Telecom giant Verizon’s second-quarter profits fell 21 percent from the same period last year, but much of the decline was attributable to charge-offs due to previous workforce reductions and deteriorating demand among business customers battered by the global recession, the company reported Monday.
The company announced plans to cut 8,000 more jobs in the second half of the year as it continues to reduce its cost structure.
The company reported diluted earnings per share of 52 US cents, down 21 percent from the same period last year. Adjusted earnings, which exclude charge-offs and other unusual items, came in at 63 cents per share, down 6 percent from the same period in 2008.
Details of Adjustments
Adjustments included 9 cents per share in severance, pension and benefit costs connected to previous reductions in its workforce and 3 cents for merger and acquisition costs associated with Verizon’s purchases of Alltel and MCI.
The company reported an 11.3 percent increase in total operating revenue in the quarter, including a 27.7 percent increase in total wireless revenue. However, wireline revenue declined 5.2 percent to $11.5 billion, despite good growth in private IP services and FiOS TV signups. Overall, global enterprise revenue declined 6.7 percent over the second quarter of 2008.
Wireless and Fi0S grow
Verizon said it had logged 300,000 new Fi0S TV customers and 303,000 Internet customers in the quarter, bringing its totals to 2.5 million for TV and 3.1 million for Internet. The company also seems to be holding its own against AT&T and the iPhone. Verizon added 1.1 million net new customers during the same quarter that saw the release of the new iPhone 3GS.
Slimming the Workforce
Verizon’s decline highlights the need for continued reductions in the cost structure of the company’s wireline divisions, President and CEO Denny Strigl said in a conference call to investors. To that end, the company plans to eliminate 8,000 employee and contractor positions in the second half of 2009.

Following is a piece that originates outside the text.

0.1667, 1.0, 0.51], ["Si", 0.3333, 0.3333, 0.51], ["Si", 0.5, 0.6667, 0.51], ["Si", 0.5, 0.1667, 0.51], ["Si", 0.6667, 0.5, 0.51], ["Si", 0.8333, 0.8333, 0.51], ["Si", 0.6667, 1.0, 0.51], ["Si", 0.8333, 0.3333, 0.51], ["Si", 0.0, 0.6667, 0.51], ["Si", 0.0, 0.1667, 0.51], ["C", 0.1667, 0.6667, 0.4957], ["C", 0.3333, 0.0, 0.4957], ["C", 0.1667, 0.1667, 0.4957], ["C", 0.3333, 0.5, 0.4957], ["C", 0.5, 0.8333, 0.4957], ["C", 0.5, 0.3333, 0.4957], ["C", 0.6667, 0.6667, 0.4957], ["C", 0.8333, 0.0, 0.4957], ["C", 0.6667, 0.1667, 0.4957], ["C", 0.8333, 0.5, 0.4957], ["C", 0.0, 0.8333, 0.4957], ["C", 0.0, 0.3333, 0.4957], ["Si", 0.1667, 0.6667, 0.4526], ["Si", 0.3333, 0.0, 0.4526], ["Si", 0.1667, 0.1667, 0.4526], ["Si", 0.3333, 0.5, 0.4526], ["Si", 0.5, 0.8333, 0.4526], ["Si", 0.5, 0.3333, 0.4526], ["Si", 0.6667, 0.6667, 0.4526], ["Si", 0.8333, 0.0, 0.4526], ["Si", 0.6667, 0.1667, 0.4526], ["Si", 0.8333, 0.5, 0.4526], ["Si", 0.0, 0.8333, 0.4526], ["Si", 0.0, 0.3333, 0.4526], ["C", 1.0, 0.5, 0.4384], ["C", 0.1667, 0.8333, 0.4384], ["C", 0.0, 0.0, 0.4384], ["C", 0.1667, 0.3333, 0.4384], ["C", 0.3333, 0.6667, 0.4384], ["C", 0.3333, 0.1667, 0.4384], ["C", 0.5, 0.5, 0.4384], ["C", 0.6667, 0.8333, 0.4384], ["C", 0.5, 1.0, 0.4384], ["C", 0.6667, 0.3333, 0.4384], ["C", 0.8333, 0.6667, 0.4384], ["C", 0.8333, 0.1667, 0.4384], ["Si", 1.0, 0.5, 0.3952], ["Si", 0.1667, 0.8333, 0.3952], ["Si", 0.0, 0.0, 0.3952], ["Si", 0.1667, 0.3333, 0.3952], ["Si", 0.3333, 0.6667, 0.3952], ["Si", 0.3333, 0.1667, 0.3952], ["Si", 0.5, 0.5, 0.3952], ["Si", 0.6667, 0.8333, 0.3952], ["Si", 0.5, 1.0, 0.3952], ["Si", 0.6667, 0.3333, 0.3952], ["Si", 0.8333, 0.6667, 0.3952], ["Si", 0.8333, 0.1667, 0.3952], ["C", 0.1667, 0.6667, 0.3808], ["C", 0.3333, 0.0, 0.3808], ["C", 0.1667, 0.1667, 0.3808], ["C", 0.3333, 0.5, 0.3808], ["C", 0.5, 0.8333, 0.3808], ["C", 0.5, 0.3333, 0.3808], ["C", 0.6667, 0.6667, 0.3808], ["C", 0.8333, 0.0, 0.3808], ["C", 0.6667, 0.1667, 0.3808], ["C", 0.8333, 0.5, 0.3808], ["C", 0.0, 0.8333, 0.3808], ["C", 0.0, 0.3333, 0.3808], ["H", 0.1667, 0.6667, 0.3564], ["H", 0.3333, 0.0, 0.3564], ["H", 0.1667, 0.1667, 0.3564], ["H", 0.3333, 0.5, 0.3564], ["H", 0.5, 0.8333, 0.3564], ["H", 0.5, 0.3333, 0.3564], ["H", 0.6667, 0.6667, 0.3564], ["H", 0.8333, 0.0, 0.3564], ["H", 0.6667, 0.1667, 0.3564], ["H", 0.8333, 0.5, 0.3564], ["H", 0.0, 0.8333, 0.3564], ["H", 0.0, 0.3333, 0.3564], ["Si", 0.0007, 0.5043, 0.999], ["Si", 0.1682, 0.8373, 0.9996], ["Si", 0.0045, 0.0047, 0.0003], ["Si", 0.1709, 0.3387, 0.9979], ["Si", 0.3403, 0.6759, 0.9992], ["Si", 0.3342, 0.1737, 0.0009], ["Si", 0.4962, 0.5053, 0.997], ["Si", 0.6682, 0.842, 0.999], ["Si", 0.5052, 0.0086, 0.0004], ["Si", 0.6684, 0.339, 0.0008], ["Si", 0.8346, 0.6715, 0.0004], ["Si", 0.8365, 0.1715, 0.0003], ["C", 0.169, 0.6706, 0.0128], ["C", 0.3351, 0.0049, 0.0138], ["C", 0.1683, 0.1731, 0.0147], ["C", 0.3339, 0.5051, 0.0136], ["C", 0.5037, 0.8412, 0.0148], ["C", 0.5011, 0.3405, 0.0133], ["C", 0.6654, 0.6711, 0.0123], ["C", 0.8362, 0.0039, 0.0139], ["C", 0.6705, 0.1736, 0.0149], ["C", 0.8355, 0.5049, 0.0148], ["C", 0.0017, 0.8362, 0.0145], ["C", 0.004, 0.3387, 0.0128], ["Si", 0.167, 0.6672, 0.0568], ["Si", 0.3335, 0.0006, 0.0572], ["Si", 0.1669, 0.1682, 0.0574], ["Si", 0.3335, 0.5006, 0.0568], ["Si", 0.5008, 0.8346, 0.0574], ["Si", 0.5001, 0.3351, 0.057], ["Si", 0.6658, 0.6672, 0.0566], ["Si", 0.8335, 0.0003, 0.0572], ["Si", 0.6674, 0.1678, 0.0576], ["Si", 0.8339, 0.5007, 0.0576], ["Si", 0.0003, 0.8336, 0.0574], ["Si", 0.0011, 0.3345, 0.0568], ["C", 0.1667, 0.5, 0.0716], ["C", 0.3333, 0.8333, 0.0716], ["C", 0.1667, 1.0, 0.0716], ["C", 0.3333, 0.3333, 0.0716], ["C", 0.5, 0.6667, 0.0716], ["C", 0.5, 0.1667, 0.0716], ["C", 0.6667, 0.5, 0.0716], ["C", 0.8333, 0.8333, 0.0716], ["C", 0.6667, 1.0, 0.0716], ["C", 0.8333, 0.3333, 0.0716], ["C", 0.0, 0.6667, 0.0716], ["C", 0.0, 0.1667, 0.0716], ["Si", 0.1667, 0.5, 0.1148], ["Si", 0.3333, 0.8333, 0.1148], ["Si", 0.1667, 1.0, 0.1148], ["Si", 0.3333, 0.3333, 0.1148], ["Si", 0.5, 0.6667, 0.1148], ["Si", 0.5, 0.1667, 0.1148], ["Si", 0.6667, 0.5, 0.1148], ["Si", 0.8333, 0.8333, 0.1148], ["Si", 0.6667, 1.0, 0.1148], ["Si", 0.8333, 0.3333, 0.1148], ["Si", 0.0, 0.6667, 0.1148], ["Si", 0.0, 0.1667, 0.1148], ["C", 0.1667, 0.6667, 0.1292], ["C", 0.3333, 0.0, 0.1292], ["C", 0.1667, 0.1667, 0.1292], ["C", 0.3333, 0.5, 0.1292], ["C", 0.5, 0.8333, 0.1292], ["C", 0.5, 0.3333, 0.1292], ["C", 0.6667, 0.6667, 0.1292], ["C", 0.8333, 0.0, 0.1292], ["C", 0.6667, 0.1667, 0.1292], ["C", 0.8333, 0.5, 0.1292], ["C", 0.0, 0.8333, 0.1292], ["C", 0.0, 0.3333, 0.1292], ["Si", 0.1667, 0.6667, 0.1722], ["Si", 0.3333, 0.0, 0.1722], ["Si", 0.1667, 0.1667, 0.1722], ["Si", 0.3333, 0.5, 0.1722], ["Si", 0.5, 0.8333, 0.1722], ["Si", 0.5, 0.3333, 0.1722], ["Si", 0.6667, 0.6667, 0.1722], ["Si", 0.8333, 0.0, 0.1722], ["Si", 0.6667, 0.1667, 0.1722], ["Si", 0.8333, 0.5, 0.1722], ["Si", 0.0, 0.8333, 0.1722], ["Si", 0.0, 0.3333, 0.1722], ["C", 1.0, 0.5, 0.1865], ["C", 0.1667, 0.8333, 0.1865], ["C", 0.0, 0.0, 0.1865], ["C", 0.1667, 0.3333, 0.1865], ["C", 0.3333, 0.6667, 0.1865], ["C", 0.3333, 0.1667, 0.1865], ["C", 0.5, 0.5, 0.1865], ["C", 0.6667, 0.8333, 0.1865], ["C", 0.5, 1.0, 0.1865], ["C", 0.6667, 0.3333, 0.1865], ["C", 0.8333, 0.6667, 0.1865], ["C", 0.8333, 0.1667, 0.1865], ["Si", 1.0, 0.5, 0.2296], ["Si", 0.1667, 0.8333, 0.2296], ["Si", 0.0, 0.0, 0.2296], ["Si", 0.1667, 0.3333, 0.2296], ["Si", 0.3333, 0.6667, 0.2296], ["Si", 0.3333, 0.1667, 0.2296], ["Si", 0.5, 0.5, 0.2296], ["Si", 0.6667, 0.8333, 0.2296], ["Si", 0.5, 1.0, 0.2296], ["Si", 0.6667, 0.3333, 0.2296], ["Si", 0.8333, 0.6667, 0.2296], ["Si", 0.8333, 0.1667, 0.2296], ["C", 0.1667, 0.6667, 0.244], ["C", 0.3333, 0.0, 0.244], ["C", 0.1667, 0.1667, 0.244], ["C", 0.3333, 0.5, 0.244], ["C", 0.5, 0.8333, 0.244], ["C", 0.5, 0.3333, 0.244], ["C", 0.6667, 0.6667, 0.244], ["C", 0.8333, 0.0, 0.244], ["C", 0.6667, 0.1667, 0.244], ["C", 0.8333, 0.5, 0.244], ["C", 0.0, 0.8333, 0.244], ["C", 0.0, 0.3333, 0.244], ["H", 0.1667, 0.6667, 0.2684], ["H", 0.3333, 0.0, 0.2684], ["H", 0.1667, 0.1667, 0.2684], ["H", 0.3333, 0.5, 0.2684], ["H", 0.5, 0.8333, 0.2684], ["H", 0.5, 0.3333, 0.2684], ["H", 0.6667, 0.6667, 0.2684], ["H", 0.8333, 0.0, 0.2684], ["H", 0.6667, 0.1667, 0.2684], ["H", 0.8333, 0.5, 0.2684], ["H", 0.0, 0.8333, 0.2684], ["H", 0.0, 0.3333, 0.2684], ["O", 0.8639, 0.5347, 0.8371], ["O", 0.4792, 0.0348, 0.8643], ["O", 0.9069, 0.8087, 0.866], ["Ta", 0.0622, 0.8305, 0.7569], ["Ti", 0.4585, 0.1494, 0.6853], ["Ti", 0.9901, 0.8356, 0.6864], ["O", 0.2953, 0.9487, 0.8194], ["O", 0.4628, 0.2451, 0.773], ["Ti", 0.8013, 0.9347, 0.7435], ["Ti", 0.2087, 0.4812, 0.7279], ["Ti", 0.9528, 0.513, 0.7032], ["O", 0.9434, 0.3345, 0.8086], ["O", 0.6614, 0.8551, 0.9612], ["O", 0.4505, 0.3678, 0.9027], ["O", 0.4984, 0.4981, 0.6614], ["O", 0.6167, 0.3391, 0.8633], ["O", 0.462, 0.5655, 0.7937], ["O", 0.3355, 0.6983, 0.6613], ["O", 0.1903, 0.3344, 0.8916], ["Ti", 0.1063, 0.1836, 0.7664], ["Ti", 0.9198, 0.163, 0.8151], ["O", 0.1236, 0.2279, 0.8084], ["N", 0.8273, 0.6934, 0.6656], ["Ti", 0.4308, 0.1909, 0.8782], ["Ti", 0.924, 0.4973, 0.8014], ["Ti", 0.9822, 0.2023, 0.6936], ["O", 0.1795, 0.6276, 0.7106], ["O", 0.4747, 0.506, 0.9594], ["O", 0.7713, 0.4209, 0.7155], ["O", 0.8295, 0.1637, 0.9631], ["N", 0.9088, 0.0867, 0.7737], ["O", 0.3337, 0.5746, 0.9123], ["Ti", 0.5224, 0.6297, 0.7525], ["Ti", 0.3194, 0.4073, 0.9285], ["Ti", 0.6765, 0.0586, 0.9379], ["O", 0.1704, 0.3272, 0.6633], ["O", 0.1216, 0.5963, 0.793], ["N", 0.6158, 0.8259, 0.7664], ["Ti", 0.3275, 0.8178, 0.6927], ["Ta", 0.7908, 0.3405, 0.8762], ["O", 0.5275, 0.0291, 0.9634], ["O", 0.0265, 0.0054, 0.9639], ["O", 0.1716, 0.8506, 0.9616], ["O", 0.1355, 0.8249, 0.6626], ["N", 0.1617, 0.2464, 0.7192], ["O", 0.1693, 0.3929, 0.7664], ["O", 0.9853, 0.1091, 0.8528], ["O", 0.5783, 0.8689, 0.8472], ["O", 0.33, 0.0593, 0.9097], ["Ti", 0.3565, 0.0559, 0.784], ["O", 0.0017, 0.4435, 0.8813], ["O", 0.5149, 0.0336, 0.7762], ["O", 0.3185, 0.9871, 0.7041], ["O", 0.2556, 0.7105, 0.865], ["O", 0.0008, 0.3654, 0.7133], ["O", 0.074, 0.0254, 0.9079], ["Ti", 0.8244, 0.697, 0.8332], ["O", 0.251, 0.8605, 0.7603], ["O", 0.9838, 0.505, 0.9613], ["N", 0.3103, 0.194, 0.8502], ["O", 0.3247, 0.1756,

“Clearly, the broader economic issues are affecting the business; however, I am very pleased with the success we had in wireless, FiOS and strategic business services this quarter,” he said.
BMO Financial analyst Pater Rahmey told the E-Commerce Times that Verizon’s numbers were slightly better than his projections of 62 cents per share, adjusted.
The company’s weakness — global enterprise revenue — is the same weakness every large telecom is seeing, he added.
The continued deterioration of global enterprise revenue — which came in down 3.4 percent in the first quarter of the year — suggests the recovery for telecom firms such as Verizon will likely stretch into 2010, despite forecasts calling for a tech-sector recovery late this year, he said.
Implications for Recovery
Telecom and broader technology spending tend to be lagging indicators, and even if the economy is turning around right now, it will take time to spread to IT spending.
It will likely be 2010 before telecoms and other tech companies begin to see positive results, said Stifel Nicolaus analyst Christopher King.
“It will be at least another couple quarters before they see a turnaround,” predicted BMO’s Rahmey.
It’s too early to tell if the 8,000 job reductions announced by Verizon will be enough to realign its cost structure to economic conditions. The company is also aggressively attempting to shred debt.
We probably haven’t seen the last pink slips out of Verizon.
“I would imagine there’s more to come,” said Rahmey.